A group of people go for a holiday trip on their bicycles for a lengthy cycling tour in the Wye Valley, near the English border with Wales. At one point, they wind up separated from each other as they coast down a long, twisting and particularly steep hill. But when they have reached the bottom and gather together again, they find one of their party is missing. And when that person turns up dead in a nearby quarry, nearly everyone is shocked.
Nearly everyone...
That's the basic situation in Dead Man's Quarry, a mystery from the heart of the Golden Age, by Ianthe Jerrold. The book is the subject of today's audio review on the Classic Mysteries podcast, and you can listen to the complete review by clicking here.

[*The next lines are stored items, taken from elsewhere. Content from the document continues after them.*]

0.1667, 0.2364], ["N", 0.8333, 0.5, 0.2364], ["N", 0.0, 0.8333, 0.2364], ["N", 1.0, 0.3333, 0.2364], ["H", 0.3333, 1.0, 0.2583], ["H", 0.1667, 0.1667, 0.2583], ["H", 0.3333, 0.5, 0.2583], ["H", 0.5, 0.8333, 0.2583], ["H", 0.6667, 0.6667, 0.2583], ["H", 0.6667, 0.1667, 0.2583], ["H", 0.8333, 0.5, 0.2583], ["H", 0.0, 0.8333, 0.2583], ["H", 1.0, 0.3333, 0.2583], ["O", 0.2896, 0.7253, 0.858], ["N", 0.5706, 0.2846, 0.7301], ["O", 0.8071, 0.2726, 0.7302], ["O", 0.5898, 0.0551, 0.7241], ["Al", 0.6678, 0.2528, 0.8039], ["N", 0.1617, 0.5906, 0.6921], ["Si", 0.8303, 0.8729, 0.6581], ["O", 0.1158, 0.2979, 0.9615], ["O", 0.94, 0.9277, 0.9621], ["O", 0.1898, 0.0638, 0.6791], ["N", 0.1562, 0.6129, 0.9117], ["O", 0.4017, 0.2665, 0.7722], ["Al", 0.6593, 0.6738, 0.8813], ["Al", 0.8721, 0.7034, 0.7692], ["N", 0.3632, 0.6092, 0.7403], ["Si", 0.2522, 0.9993, 0.6576], ["O", 0.7496, 0.4273, 0.6365], ["Al", 0.103, 0.6355, 0.7859], ["O", 0.6633, 0.7805, 0.9587], ["N", 0.345, 0.6952, 0.642], ["O", 0.8166, 0.6545, 0.9621], ["N", 0.7054, 0.3678, 0.9588], ["O", 0.2083, 0.8379, 0.9578], ["Si", 0.6619, 0.2214, 0.7132], ["Al", 0.2687, 0.2911, 0.9495], ["O", 0.0597, 0.556, 0.6413], ["O", 0.4859, 0.1473, 0.8159], ["Al", 0.4888, 0.6582, 0.9451], ["N", 0.0708, 0.801, 0.7733], ["O", 0.887, 0.4728, 0.6894], ["Al", 0.8431, 0.7093, 0.7059], ["Si", 0.1114, 0.3259, 0.8404], ["O", 0.2569, 0.0509, 0.9121], ["O", 0.7747, 0.9335, 0.8216], ["Si", 0.74, 0.4341, 0.6705], ["Al", 0.3256, 0.0224, 0.9436], ["N", 0.8516, 0.8722, 0.6931], ["N", 0.9691, 0.5906, 0.8147], ["O", 0.2672, 0.8815, 0.8124], ["N", 0.8163, 0.1604, 0.9605], ["O", 0.17, 0.9886, 0.6263], ["O", 0.0195, 0.7441, 0.7128], ["N", 0.7394, 0.6522, 0.7984], ["O", 0.8275, 0.5519, 0.7419], ["N", 0.5356, 0.6598, 0.8447], ["Al", 0.4103, 0.9497, 0.7154], ["Si", 0.2048, 0.6821, 0.658], ["O", 0.9679, 0.4796, 0.8697], ["N", 0.6494, 0.2536, 0.6782], ["Si", 0.3988, 0.2138, 0.7403], ["N", 0.1981, 0.0761, 0.8098], ["O", 0.275, 0.6536, 0.7968], ["O", 0.0335, 0.1822, 0.8233], ["O", 0.9286, 0.275, 0.6554], ["Al", 0.0415, 0.0366, 0.8314], ["Si", 0.962, 0.2291, 0.9409], ["Al", 0.6731, 0.1923, 0.9523], ["O", 0.5124, 0.4894, 0.64], ["O", 0.063, 0.2169, 0.6922], ["O", 0.6659, 0.3855, 0.7824], ["N", 0.814, 0.7695, 0.9105], ["Si", 0.3029, 0.6818, 0.7162], ["Si", 0.3987, 0.6485, 0.7766], ["O", 0.1989, 0.8274, 0.6572], ["O", 0.4087, 0.1371, 0.6406], ["Si", 0.8161, 0.7967, 0.946], ["Al", 0.4322, 0.4972, 0.7259], ["Al", 0.4399, 0.4534, 0.9115], ["Al", 0.649, 0.9684, 0.8069], ["Al", 0.0022, 0.577, 0.7211], ["O", 0.9892, 0.1276, 0.9208], ["O", 0.2707, 0.3062, 0.9116], ["O", 0.3324, 0.017, 0.8616], ["Al", 0.7458, 0.1128, 0.7489], ["O", 0.3978, 0.0248, 0.683], ["N", 0.5627, 0.003, 0.6425], ["N", 0.3536, 0.6908, 0.9584], ["O", 0.9953, 0.8557, 0.8242], ["N", 0.0917, 0.7986, 0.8831], ["Al", 0.0085, 0.4385, 0.6713], ["N", 0.4376, 0.4664, 0.9539], ["O", 0.6905, 0.1191, 0.785], ["O", 0.5033, 0.4499, 0.8771], ["N", 0.4951, 0.0604, 0.9582], ["O", 0.5188, 0.64, 0.9084], ["N", 0.7987, 0.6529, 0.8632], ["Al", 0.1351, 0.8908, 0.7374], ["Al", 0.6639, 0.7544, 0.8136], ["Al", 0.5062, 0.8268, 0.6593], ["O", 0.8826, 0.7933, 0.6358], ["O", 0.2893, 0.1511, 0.9624], ["O", 0.3269, 0.0446, 0.7356], ["Al", 0.3687, 0.2173, 0.8076], ["O", 0.5755, 0.5078, 0.7484], ["O", 0.0652, 0.4251, 0.8244], ["Si", 0.449, 0.4788, 0.8464], ["N", 0.5388, 0.7916, 0.7921], ["O", 0.488, 0.3888, 0.8226], ["N", 0.6477, 0.7805, 0.6503], ["O", 0.9893, 0.5513, 0.9648], ["Si", 0.9416, 0.4536, 0.8354], ["O", 0.2733, 0.8016, 0.7317], ["O", 0.4345, 0.8087, 0.6959], ["O", 0.0674, 0.5533, 0.7526], ["O", 0.4792, 0.5703, 0.6919], ["O", 0.7866, 0.3183, 0.8307], ["O", 0.1607, 0.2866, 0.6393], ["N", 0.0694, 0.0166, 0.7338], ["Si", 0.9889, 0.4884, 0.9042], ["Si", 0.897, 0.9415, 0.7275], ["Si", 0.1941, 0.9773, 0.8822], ["N", 0.8827, 0.5561, 0.9139], ["Si", 0.024, 0.2013, 0.6588], ["O", 0.929, 0.0387, 0.6457], ["Al", 0.8675, 0.6688, 0.828], ["O", 0.1087, 0.0579, 0.8697], ["O", 0.9499, 0.3453, 0.9208], ["O", 0.2834, 0.4064, 0.8414], ["Al", 0.109, 0.1908, 0.8937], ["Si", 0.2195, 0.7441, 0.8866], ["O", 0.8177, 0.0144, 0.7418], ["N", 0.7137, 0.5667, 0.6817], ["Si", 0.6699, 0.4296, 0.7487], ["O", 0.0706, 0.2955, 0.8733], ["Al", 0.5613, 0.4912, 0.7894], ["Al", 0.1603, 0.1488, 0.7069], ["Si", 0.8438, 0.5235, 0.9494], ["Si", 0.5254, 0.1137, 0.6594], ["Si", 0.9043, 0.6978, 0.8927], ["Al", 0.4056, 0.7337, 0.8307], ["O", 0.8236, 0.7785, 0.7414], ["O", 0.5091, 0.9388, 0.8331], ["O", 0.3368, 0.8522, 0.9114], ["O", 0.4208, 0.5226, 0.7878], ["Si", 0.2565, 0.735, 0.9383], ["Si", 0.1372, 0.9076, 0.8029], ["Si", 0.3953, 0.9929, 0.8325], ["Si", 0.5854, 0.5961, 0.6658], ["O", 0.3294, 0.2935, 0.7213]]}, "structure_after_r2scan": {"lattice_angstrom": [[9.567, 5.524, 0.0], [-9.567, 5.524, 0.0], [0.0, 0.0, 46.65]], "sites_fractional": [["Ga", 0.0099, 0.5122, 0.6011], ["Ga", 0.1737, 0.8492, 0.5991], ["Ga", 0.0125, 0.996, 0.6046], ["Ga", 0.1731, 0.3319, 0.6013], ["Ga", 0.3387, 0.6712, 0.6025], ["Ga", 0.3367, 0.1578, 0.6016], ["Ga", 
distances", "shortest_distances_Å": {"its H to the face's H": 2.23}, "bader_charge_of_the_bound_molecule_e": 0.0, "binding_energy_eV": {"r²SCAN+rVV10": -0.08, "rev-vdW-DF2": -0.08, "optB88-vdW": -0.1, "spread": "0.02 eV"}, "vibrations": "calculated", "desorption": {"log10_prefactor_per_second_at_250_C": 12.7, "log10_rate_constant_per_second": {"r²SCAN+rVV10": [12.8, 12.8, 12.8], "rev-vdW-DF2": [12.8, 12.8, 12.8], "optB88-vdW": [12.6, 12.6, 12.6], "spread": [0.2, 0.2, 0.2]}}}, "fastest_reaction_by_r²SCAN+rVV10_at_250_C": {"equation": "OH* + H₂ → H* + H₂O", "sort": "condensation of its H–H with the face's O–H group", "lengths_at_its_top_Å": {"H–H, parting": 1.14, "H–O, forming": 1.04, "Ti–H, forming": 1.76}, "barrier_eV": {"r²SCAN+rVV10": 2.64, "rev-vdW-DF2": 2.62, "optB88-vdW": 2.71, "spread": "0.09 eV (3%)"}, "top_eV": {"r²SCAN+rVV10": 2.56, "rev-vdW-DF2": 2.54, "optB88-vdW": 2.6, "spread": "0.06 eV (2%)"}, "reaction_energy_with_the_by_product_in_the_gas_eV": {"r²SCAN+rVV10": 1.66, "rev-vdW-DF2": 1.53, "optB88-vdW": 1.62, "spread": "0.13 eV (8%)"}, "desorption_barrier_of_the_by_product_eV": {"r²SCAN+rVV10": 0.65, "rev-vdW-DF2": 0.59, "optB88-vdW": 0.62, "spread": "0.06 eV (9%)"}, "vibrations": "calculated", "log10_prefactor_per_second_at_250_C": 10.5}, "log10_rate_of_the_fastest_reaction_per_site_per_second": {"r²SCAN+rVV10": [-27.7, -21.6, -17.6], "rev-vdW-DF2": [-27.4, -21.4, -17.4], "optB88-vdW": [-28.1, -22.0, -17.9], "spread": [0.7, 0.6, 0.5]}, "other_reactions": [{"equation": "H₂ → H* + H*", "r²SCAN+rVV10": {"top_eV": 2.7, "reaction_energy_eV": 1.2}}]}}, "comparison": {"about": "These are calculated steps on ideal slabs, and no forecast of whether or where a film grows, even where the methods agree. A rule that we built on such steps called 22 of 50 published cases of selective deposition rightly (44%), where always saying “no selectivity” gets 25. What follows comes from the same states as the rates above. The precursor's uptake is how often an empty site gains it for at least a second. Where the bound molecule stays that long, every collision is assumed to count, less any that a calculated saddle before that state turns back. Otherwise it's the collisions times the chance of its likeliest reaction that leaves its central atom there. It has a range where a product can fall back or carry that atom off, or where the whole molecule, if it ignored its neighbours, would fill most sites but leaves within a second, as the further step that uses that state up takes a second or no time.", "log10_of_the_precursor's_uptake_on_oxidised TiN_over_that_on_SiO₂": {"r²SCAN+rVV10": ["-9.0 to 7.1", -2.5, -2.9], "rev-vdW-DF2": ["-10.8 to -3.9", -4.1, -4.2], "optB88-vdW": ["-5.9 to 0.0", "-5.7 to -3.3", -3.5], "spread": [11.0, 3.2, 1.3]}, "at_250_C": "By r²SCAN+rVV10, on oxidised TiN the precursor is taken up by reacting (O–H* + Ru(EtCp)(NC₄H₄) → O–Ru(EtCp)* + pyrrole), at about 10^-4 s⁻¹. On oxidised TiN part of that reaction's way has no calculated top, so the rate may be too high. On SiO₂ the precursor is taken up by reacting (O–H* + Ru(EtCp)(NC₄H₄) → O–Ru(EtCp)* + pyrrole), at about 10^-2 s⁻¹. On SiO₂ part of that reaction's way has no calculated top, so the rate may be too high. On SiO₂ that reaction may have an easier way than the one that is given, so the rate may be too low. Its calculated uptake is at least tenfold faster on SiO₂ by all 3 methods."}, "run_times": {"about": "Measured hours of all the calculations that this pair draws on, most of which other records share. A card is a GPU.", "programs": ["dft", "dft", "PET-MAD-S 1.6.0", "dft-python", "simple-dftd3 1.7"], "r²SCAN+rVV10": {"core_hours": 1580.56}, "rev-vdW-DF2": {"core_hours": 43.53}, "optB88-vdW": {"core_hours": 44.78}, "HSE06-D3(BJ)": {"core_hours": 22.95}, "ωB97M-V": {"core_hours": 203.27, "card_hours": 0.01}, "searches, and other runs": {"core_hours": 330.68, "card_hours": 0.12}}}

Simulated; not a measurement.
{"property": "nucleation of a metal on a surface: a small cluster, flat against heaped", "metal": "Al", "atoms": 2, "substrate": "bare monoclinic HfO₂(-111)", "series": ["Al clusters on bare monoclinic HfO₂(-111), by the number of atoms", "Clusters of 2 atoms on bare monoclinic HfO₂(-111), by the metal", "Clusters of 2 Al atoms, by the substrate"], "slab": "The slab was cut from the bulk crystal, with 3 trilayers, of which the lowest is held. Its back is bare and relaxed. Its cell has 108 atoms.", "method": "Plane-wave PAW DFT, with a dipole correction, a 2×2 k-mesh and 0.03 eV of Gaussian smearing, from which the energies are extrapolated to none. r²SCAN+rVV10 (cutoff 570 eV) chose the structures. PBEsol (510 eV) and rev-vdW-DF2 (510 eV) relaxed those again wherever they give a value, with no wider search. All are on r²SCAN+rVV10's lattice. HSE06+D3(BJ) (510 eV) gives single points on r²SCAN+rVV10's structures. In the DFT code each final energy had a search for lower electronic states with collinear spins, which doesn't try every magnetic order. There is no spin–orbit, zero-point or thermal term, and no vibrations were calculated. The free atom is in each method's lowest state, which needn't be the real atom's.", "search": "The learned potentials PET-MAD-S v1.6.0 and PET-OMat-S v1.0.0 (with D3) and a third one relaxed 350 random, grown and altered starts, and any that split or came within 4.3 Å of its periodic image was dropped. r²SCAN+rVV10 at 450 eV on a 1×1 k-mesh shifted off Γ began to relax 19 of their low structures, and went on with 8, of which 2 had the full settings. A potential also chose some of the relaxations' steps, but every structure here ends on DFT's own forces (at most 0.06 eV/Å, or 0.08 in the other relaxed methods).", "definitions": "A cluster is heaped if an atom sits on top of others, or stands over 1.2 Å above one and clearly further from the slab, so an upright one counts. Any other is called flat, and can be tilted, puckered or even three-dimensional. Either may be a saddle. One under which a bond of the slab has parted counts apart, as reacted. Reactions, alloying and defects weren't searched for. But for their difference, the energies are of the lower of flat and heaped, and a positive binding is a gain.", "known_errors": "This method missed our own marks against measurements. In r²SCAN+rVV10, dimers' binding on metals had a median error of 47% (0.09 eV; always guessing the measured median gives 34%), too strong in 6 of 14, with the right sign in 10 of 11 changes over 0.1 eV. Lone atoms' binding, nearly all on metals, had a median error of 26% (0.53 eV; always guessing the measured median gives 15%), too strong in 21 of 26, with the right sign in 48 of 62 changes over 0.1 eV. Whether the flat cluster of six is the lower gave the observed wetting in 50 of 59 pairs, and wrongly said 'wets' in 9 and 'does not wet' in 0, while guessing that metals alone are wetted gets 50. No nitride, silica or passivated face was among these. A search of twice the effort from another seed, on 25 random pairs of this sort, ended over 0.1 eV lower for 8 of 129 structures and as much higher for 1 (by at most 1.2 eV, or 11% of that one's binding against free atoms). It found 6 forms that the first hadn't, and missed 3. With a denser mesh (and a metal one layer thicker) or a wider sheet, the binding per atom of 12 clusters of four against free atoms moved by at most 0.09 eV (2%). Heaped less flat moved by at most 0.11 eV (10% of its mean size), but for one case whose new search missed the lowest heap, by 2.0 eV.", "doubts": ["Some of these results are doubtful; see the notes after them."], "energies_eV": {"heaped less flat, for the whole cluster (positive if flat is lower)": {"r²SCAN+rVV10": 0.91, "PBEsol": 0.93, "rev-vdW-DF2": 0.67, "HSE06+D3(BJ)": 0.82}, "binding per atom, against lone adatoms": {"r²SCAN+rVV10": 0.11, "PBEsol": 0.17, "rev-vdW-DF2": 0.08, "HSE06+D3(BJ)": 0.15}, "binding of the last atom, against a lone adatom": {"r²SCAN+rVV10": 0.22, "PBEsol": 0.35, "rev-vdW-DF2": 0.17, "HSE06+D3(BJ)": 0.3}, "energy per atom over the bulk metal": {"r²SCAN+rVV10": 1.21, "PBEsol": 1.25, "rev-vdW-DF2": 1.12}, "binding per atom, against free atoms": {"r²SCAN+rVV10": 2.53, "PBEsol": 2.56, "rev-vdW-DF2": 2.23, "HSE06+D3(BJ)": 2.52}}, "agreement_on_the_sign": {"heaped less flat, for the whole cluster (positive if flat is lower)": "all 4 methods agree", "binding per atom, against lone adatoms": "all 4 methods agree"}, "changes_of_form": ["Of the heaped structures that r²SCAN+rVV10 followed, 4 became flat. So the one that is given may be barely stable, or a saddle."], "structures_in_r²SCAN+rVV10": {"surface_cell_ang": [[11.87, 0.0], [-4.94, 11.03]], "flat": {"shape": "a line", "raised_atoms": 0, "distances_between_neighbours_ang": [2.45], "each_atom's_nearest_in_the_slab_ang": ["O 2.16", "O 1.76, O 1.88"], "heights_over_the_clean_slab's_highest_atom_but_H_ang": [1.04, 0.65], "largest_move_of_a_slab_atom_but_H_ang": 0.59, "bader_charge_e": 1.2, "atoms'_Hirshfeld_moments_muB": [0.0, 0.0], "moment_of_the_cell_muB": 0.0, "highest_filled_and_lowest_empty_level_on_the_mesh_from_the_vacuum_eV": [-4.12, -2.82], "binding_within_the_cluster_lifted_off_and_frozen_eV": 1.69, "binding_of_that_frozen_cluster_to_the_slab_eV": 3.38, "distance_to_its_periodic_image_ang": 9.5, "atoms_from_its_middle_ang": ["Al -1.19 0.21 0.19", "Al 1.19 -0.21 -0.19"], "nearest_slab_atoms_ang": ["O 2.09 1.15 -0.84", "O 1.94 -1.35 -1.50", "O -0.36 0.04 -1.79", "Hf -2.66 0.53 -2.15", "Hf -0.27 -2.06 -1.93", "Hf 0.35 2.12 -1.76", "Hf 3.13 0.33 -2.42"]}, "heaped": {"shape": "a line", "raised_atoms": 1, "distances_between_neighbours_ang": [2.7], "each_atom's_nearest_in_the_slab_ang": ["O 1.90, O 1.98", "O 2.95, Hf 3.21"], "heights_over_the_clean_slab's_highest_atom_but_H_ang": [1.0, 2.27], "largest_move_of_a_slab_atom_but_H_ang": 0.24, "bader_charge_e": 0.76, "atoms'_Hirshfeld_moments_muB": [0.1, -0.1], "moment_of_the_cell_muB": 0.0, "highest_filled_and_lowest_empty_level_on_the_mesh_from_the_vacuum_eV": [-4.12, -3.04], "binding_within_the_cluster_lifted_off_and_frozen_eV": 1.63, "binding_of_that_frozen_cluster_to_the_slab_eV": 2.53, "distance_to_its_periodic_image_ang": 10.1, "atoms_from_its_middle_ang": ["Al -0.06 -1.19 -0.64", "Al 0.06 1.19 0.64"], "nearest_slab_atoms_ang": ["O 1.28 -0.27 -1.62", "O -1.31 -1.04 -2.17", "Hf -0.19 0.98 -2.56", "Hf -0.75 -3.19 -2.71", "O 1.27 -2.56 -2.96"]}}, "states_in_HSE06+D3(BJ)": {"flat": {"moment_of_the_cell_muB": 0.0, "highest_filled_and_lowest_empty_level_on_the_mesh_from_the_vacuum_eV": [-4.25, -2.51]}, "heaped": {"moment_of_the_cell_muB": 0.0, "highest_filled_and_lowest_empty_level_on_the_mesh_from_the_vacuum_eV": [-4.26, -2.85]}, "clean slab": {"band_edges_from_the_vacuum_on_a_2x2_mesh_through_Gamma_eV": [-7.52, -1.91]}, "D3's_part_of_heaped_less_flat_which_can_jump_with_coordination_eV": 0.06}, "lone_adatom": {"binding_against_the_free_atom_eV": {"r²SCAN+rVV10": 2.42, "PBEsol": 2.38, "rev-vdW-DF2": 2.15, "HSE06+D3(BJ)": 2.37}, "in_r²SCAN+rVV10": {"each_atom's_nearest_in_the_slab_ang": ["O 1.85, O 2.13"], "heights_over_the_clean_slab's_highest_atom_but_H_ang": [0.69], "largest_move_of_a_slab_atom_but_H_ang": 0.27, "bader_charge_e": 0.68, "atoms'_Hirshfeld_moments_muB": [0.2], "moment_of_the_cell_muB": 1.0, "highest_filled_and_lowest_empty_level_on_the_mesh_from_the_vacuum_eV": [-4.14, -3.0]}}, "free_atom's_unpaired_electrons": {"r²SCAN+rVV10": 1.0, "PBEsol": 1.0, "rev-vdW-DF2": 1.0, "HSE06+D3(BJ)": 1.0}, "bulk_metal_cohesive_energy_eV": {"r²SCAN+rVV10": 3.74, "PBEsol": 3.81, "rev-vdW-DF2": 3.35}, "clean_slab_in_r²SCAN+rVV10": {"band_edges_from_the_vacuum_on_a_2x2_mesh_through_Gamma_eV": [-6.84, -2.35]}, "notes_on_the_results": {"doubts": ["With 1 Al a reacted structure lies lower in r²SCAN+rVV10, so the intact ones that the energies use are only metastable."]}, "run_times": ["relaxations with a learned potential, and not DFT, 5 runs (109 to 110 atoms): 1 to 21 s each on one shared H100.", "search for a cluster's structures on the learned potential PET-MAD-S v1.6.0, 2 runs (109 to 110 atoms): 488 to 1,176 s each on 8 vCPUs (AMD EPYC).", "search for a cluster's structures on the learned potential PET-OMat-S v1.0.0, 2 runs (109 to 110 atoms): 226 to 395 s each on 8 vCPUs (AMD EPYC).", "r²SCAN+rVV10 points of a first look at a cluster, in the DFT code, 12 runs (109 to 110 atoms): 121 to 657 s each on 8 vCPUs (AMD EPYC, Intel Xeon).", "r²SCAN+rVV10 points of a first look at a cluster (first steps chosen on PET-MAD-S v1.6.0, corrected to them), in the DFT code, 9 runs (109 to 110 atoms): 158 to 507 s each on 8 vCPUs (AMD EPYC, Intel Xeon).", "r²SCAN+rVV10 points of a first look at a cluster (first steps chosen on PET-OMat-S v1.0.0, corrected to them), in the DFT code, 8 runs (109 to 110 atoms): 190 to 646 s each on 8 vCPUs (AMD EPYC, Intel Xeon).", "r²SCAN+rVV10 points that relax a cluster (first steps chosen on PET-MAD-S v1.6.0, corrected to them), in the DFT code, 4 runs (109 to 110 atoms): 274 to 1,932 s each on 8 vCPUs (AMD EPYC, Intel Xeon).", "r²SCAN+rVV10 points that relax a cluster (first steps chosen on PET-OMat-S v1.0.0, corrected to them), in the DFT code, 5 runs (109 to 110 atoms): 239 to 2,319 s each on 8 vCPUs (AMD EPYC, Intel Xeon).", "r²SCAN+rVV10 points that relax a cluster, in the DFT code, 4 runs (109 to 110 atoms): 81 to 1,599 s each on 8 vCPUs (AMD EPYC, Intel Xeon).", "r²SCAN+rVV10 points that relax a cluster, with the search for lower states (first steps chosen on PET-MAD-S v1.6.0, corrected to them), in the DFT code, 2 runs (109 to 110 atoms): 681 to 802 s each on 16 vCPUs (AMD EPYC).", "r²SCAN+rVV10 points that relax a cluster, with the search for lower states, in the DFT code, 2 runs (109 to 110 atoms): 690 to 2,419 s each on 16 vCPUs (AMD EPYC).", "PBEsol points that relax a cluster, with the search for lower states (first steps chosen on PET-MAD-S v1.6.0, corrected to them), in the DFT code, 2 runs (109 to 110 atoms): 575 to 584 s each on 16 vCPUs (Intel Xeon).", "rev-vdW-DF2 points that relax a cluster, with the search for lower states (first steps chosen on PET-MAD-S v1.6.0, corrected to them), in the DFT code, 2 runs (109 to 110 atoms): 916 to 1,468 s each on 16 vCPUs (Intel Xeon).", "HSE06+D3(BJ) single point, with no result as it ran out of memory, 2 runs: 3,357 to 3,733 s each on 32 vCPUs (AMD EPYC 9755, Intel Xeon).", "HSE06+D3(BJ) single point of a cluster on its slab, with the search for lower states, in the DFT code, 2 runs (110 atoms): 3,307 to 6,067 s each on 60 vCPUs (AMD EPYC, Intel Xeon).", "r²SCAN+rVV10 single points of a cluster lifted off its slab, with the search for lower states, in the DFT code, 2 runs (2 atoms): 93 to 209 s each on 8 vCPUs (AMD EPYC).", "PBEsol points that relax a cluster, with the search for lower states, in the DFT code (110 atoms): 2,405 s on 16 vCPUs (Intel Xeon).", "rev-vdW-DF2 points that relax a cluster, with the search for lower states, in the DFT code (110 atoms): 2,771 s on 16 vCPUs (Intel Xeon).", "r²SCAN+rVV10 relaxation of a clean slab (108 atoms): 353 s on 16 vCPUs (AMD EPYC).", "test of whether clusters break a slab's bonds, on the learned potential PET-MAD-S v1.6.0 (112 atoms): 277 s on 4 vCPUs (AMD EPYC).", "test of whether clusters break a slab's bonds, on the learned potential PET-OMat-S v1.0.0 (112 atoms): 175 s on 4 vCPUs (AMD EPYC).", "drawing of a cluster's random starts, 14 runs (109 to 114 atoms): 2 to 4 s each on 4 vCPUs (AMD EPYC, Intel Xeon).", "r²SCAN+rVV10 points that relax a cluster, with the search for lower states (first steps chosen on PET-OMat-S v1.0.0, corrected to them), in the DFT code (109 atoms): 574 s on 16 vCPUs (AMD EPYC).", "PBEsol relaxation of a clean slab, 2 runs (108 atoms): 50 to 159 s each on 16 vCPUs (AMD EPYC).", "rev-vdW-DF2 relaxation of a clean slab, 2 runs (108 atoms): 60 to 187 s each on 16 vCPUs (AMD EPYC).", "HSE06+D3(BJ) single point of a cluster on its slab, with the search for lower states, in the DFT code (109 atoms): 2,193 s on 32 vCPUs (AMD EPYC).", "r²SCAN+rVV10 single point of a clean slab, with the search for lower states, in the DFT code (108 atoms): 292 s on 16 vCPUs (AMD EPYC).", "r²SCAN+rVV10 states of a free atom in the DFT code (1 atoms): 332 s on 8 vCPUs (AMD EPYC).", "r²SCAN+rVV10 relaxation of a bulk metal in the DFT code (1 atoms): 8 s on 8 vCPUs (AMD EPYC).", "r²SCAN+rVV10 single point of a clean slab, for its band edges, in the DFT code (108 atoms): 10 s on one H200.", "PBEsol single point of a clean slab, with the search for lower states, in the DFT code (108 atoms): 125 s on 16 vCPUs (AMD EPYC).", "PBEsol states of a free atom in the DFT code (1 atoms): 78 s on 8 vCPUs (AMD EPYC).", "PBEsol relaxation of a bulk metal in the DFT code (1 atoms): 6 s on 8 vCPUs (AMD EPYC).", "rev-vdW-DF2 single point of a clean slab, with the search for lower states, in the DFT code (108 atoms): 132 s on 16 vCPUs (AMD EPYC).", "rev-vdW-DF2 states of a free atom in the DFT code (1 atoms): 164 s on 8 vCPUs (AMD EPYC).", "rev-vdW-DF2 relaxation of a bulk metal in the DFT code (1 atoms): 9 s on 8 vCPUs (AMD EPYC).", "HSE06+D3(BJ) single point of a clean slab, with the search for lower states, in the DFT code (108 atoms): 84 s on one H200.", "HSE06+D3(BJ) states of a free atom in the DFT code (1 atoms): 80 s on 8 vCPUs (AMD EPYC).", "HSE06+D3(BJ) single point of a clean slab, for its band edges, in the DFT code (108 atoms): 15 s on one H200."]}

In Dead Man's Quarry, we are introduced to a young man named Charles Price, who has recently returned from Canada after inheriting his family's baronetcy. He is not a particularly likeable person, showing a capacity for being both boorish and somewhat thuggish, but his family is trying to get to know him better. When Charles disappears on that bicycle ride, there is concern among other members of the touring group, who are all either family members or friends of the family. But then, Charles's body turns up - and it would appear that his death can not have been an accident.
Enter Ianthe Jerrold's amateur detective, John Christmas. He and his cousin, the supremely unimaginative scientist, Sydenham Rampson (what a great name!), had met the touring party on the road, and happened to be in the area when Charles died. Christmas and Rampson decide to stay in the area and help with the investigation of the murder. As it happens, all the evidence appears to point to a single individual as the culprit, and the police are quite satisfied with making an arrest – but Christmas is not satisfied and – despite his cousin’s desire for them both to return to London – the two men stay and begin doing some detective work. And, it turns out to be a very good thing that they did.
Ianthe Jerrold is another of the fine Golden Age authors now being rescued from undeserved obscurity by publishers such as Dean Street Press. Jerrold was mostly a “mainstream” author, but two of her early mysteries – the only ones she published under her own name – were good enough to earn her a place in the prestigious Detection Club, that organization of fine British mystery writers. Dead Man's Quarry is the second of those mysteries. The first, The Studio Crime, was reviewed here (albeit briefly!) last year. The Dean Street Press editions of both of these books feature introductions by mystery historian Curtis Evans.